Lifting the veil on conflict, culture and politics
One of the first things that U.S. Defence Secretary Robert Gates did during his trip to India last week was to assure Prime Minister Manmohan Singh that the United States did not intend to cut and run from Afghanistan. America was committed to Afghanistan for the long-term, he said, trying to calm Indian concerns over the Obama administration’s stated plans to begin withdrawing troops from July 2011.
It struck me as quite remarkable that India, long a prickly nation opposed to superpower presence in the region, had so openly pinned its hopes on a prolonged U.S. involvement in Afghanistan. Quite a change from the time it would rail against the presence of such “extra-regional” powers.
But the world has changed and India like several other countries in the region, feels more threatened by the spread of Islamist militants than the long arm of a foreign power. Indeed while nobody likes the idea of foreign troops occupying another country, the very prospect of American withdrawal, still more than 18 months away, seems to be sending jitters. Pakistan has been saying all along its not sure how long the United States will remain engaged in Afghanistan. It reminds everyone how it was left holding the can once the U.S. turned away from Afghanistan following the withdrawal of the former Soviet Union.
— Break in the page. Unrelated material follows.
First-principles data

We ran rev-vdW-DF2 on Cl atom transfer from adsorbed Al(CH₃O)Cl₂ to the Al-terminated Al₃Ta(110) surface, leaving Al(CH₃O)Cl* and found that its Al-Cl distance in the transition state (breaking bond) is 4.23 Å, its magnitude of the transition state's imaginary frequency (rigid slab) is 61 cm-1, its net Bader charge on the adsorbate in the transition state is -1.18 e and its zero-point correction to the forward barrier is -0.01 eV.
We ran rev-vdW-DF2 on SiMe3(OEt) adsorbed on bare θ-TaN(0001), ending in Ta (adsorbed without dissociation, 1.12/nm²) (remark: the surface is metastable, as it has a lower form; at best metastable, as a reacted form is lower in r2SCAN+rVV10) and found that its shortest bond from adsorbate O to surface Ta is 2.21 Å.
When the reaction OH* + OctPO3H2 → C8H18O3P* + H2O (OctPO3H2 = octylphosphonic acid) on methylated amorphous SiO2 (a model of SiOCH), with 2.8 Si-CH3 and 1.4 OH per nm² (2.90 nm² cell, gas at 10 Pa) is calculated with transition-state theory on rev-vdW-DF2//r2SCAN+rVV10 (remark: not checked against measurements; one patch of a glass that a learned potential made; the slab may have a lower form), the Arrhenius activation energy of desorption of the gaseous product (250 °C) is 0.34 eV and the log10 of the rate constant of desorption of the gaseous product in s⁻¹ (250 °C) is 11.8.
When Si-substituted Hf₀.₅Zr₀.₅O₂ with the tetragonal P42/nmc structure and an Si cation fraction of 12.5% (zero external stress, random alloy modelled by one Hf₁₄Zr₁₄Si₄O₆₄ SQS) is calculated with r2SCAN+rVV10 (remark: this method missed its lab check; the tetragonal cell is distorted, and is tetragonal only on average), the energy relative to the antipolar Pbca phase is -133.2 meV per formula unit.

Come to think of it, it suits quite a few countries nicely that America invests its blood and treasure in Afghanistan while these nations focus on their own development, as some commentators are pointing out. New York Times columnist Thomas Friedman in a piece written from Taipei said he felt quite envious of the leaders of China, Taiwan and Hong Kong who had far more time to focus on building their countries “than my president whose agenda can be derailed at any moment by a jihadist death cult using exploding underpants.”